I have to admit that guitar playing has been a very creative outlet for me lately. I spent a couple of weeks before I began playing the guitar irritated with life and feeling bloated with anxiety and ready to explode. Closing my eyes, though, feeling the steel strings beneath my fingers, letting the notes hit my ears and singing has completely relaxed me. When I feel stressed now and I’m not busy, I pull out the guitar and begin to play. It’s like everything I’m feeling courses into the strings and is released with every strum I make. It’s a wonderfully light feeling that has dragged me even further into the desire to write since music has always created the urge to write. I feel more at ease with life than I can ever remember feeling and more capable of handling stressful and/or stupid situations. I also feel like I’m suddenly more able to get rid of things (mostly people) in my life that I don’t need and I’ve begun to realize how very trivial certain things are.

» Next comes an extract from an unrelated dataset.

Li₂O₂, SrO₂ and BaO₂ from their metals' oxides and O₂ were compared with measured ones, at 298 K and with r²SCAN's harmonic modes. HSE06's were too high by 0.29 eV for each added O (a root mean square; 49% of their size), which misses our bar of 0.2 eV, DD-PBE0's by 49%, HISS's by 41% and r²SCAN's by 27%. HSE06's changes between metals were off by 17% of the measured changes, within our bar of 50%. In crystalline β-Ga₂O₃ a spin resonance is put down to a hole that traps itself on one O, though that is disputed. r²SCAN's search found none there, which is a miss. HSE06's direct relaxation was added after that, and so doesn't count, but traps one, with its level 0.14 eV (3% of the gap) over the valence edge. HSE06's gap of amorphous InGaZnO₄ is 21% under measured ones, and DD-PBE0's and HISS's are 8 to 9% over."], "members": [{"member": "In:Ga:Zn = 2:0:1, cooled at 30 K/ps", "note": "Over 8 of 8 sites, with a standard error of about 0.07.", "HSE06, relaxed": 1.61}, {"member": "In:Ga:Zn = 5:1:3, cooled at 10 K/ps", "note": "Over 6 of 6 sites, with a standard error of about 0.11.", "HSE06, relaxed": 1.55}, {"member": "In:Ga:Zn = 3:1:2, cooled at 10 K/ps", "note": "Over 7 of 7 sites, with a standard error of about 0.09.", "HSE06, relaxed": 1.61}, {"member": "In:Ga:Zn = 4:2:3, cooled at 10 K/ps", "note": "Over 5 of 6 sites, with a standard error of about 0.05.", "HSE06, relaxed": 1.64}, {"member": "In:Ga:Zn = 1:1:1, cooled at 10 K/ps", "note": "Over 8 of 8 sites, with a standard error of about 0.07.", "HSE06, relaxed": 2.02}, {"member": "In:Ga:Zn = 1:3:2, cooled at 10 K/ps", "note": "Over 8 of 8 sites, with a standard error of about 0.08.", "HSE06, relaxed": 2.36}]}]}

It’s strange to think these delicious feelings and thoughts all occurred because of a little wooden instrument, but it’s amazing all at the same time, too. I was just sitting at my desk listening to music, lightly running my fingertips against my skin to feel the kind of numb and yet almost painful feeling of the calluses that are building up on them, and I began to think that guitar playing has made me extremely happy. There is something unique about the feelings a person can get from making music and I believe they are feelings everyone should try out, whether they are musically inclined or not.

To randomly add to all of this, I have taken quite a liking to the band Fear Factory. I put them on my iPod on a whim when I first got it and their songs shuffle through quite often. I enjoy that they appear to mix heavy metal and a techno sort of electronic sound all at once. When I don’t have my guitar, I listen to some of their music. It never fails to make me feel good.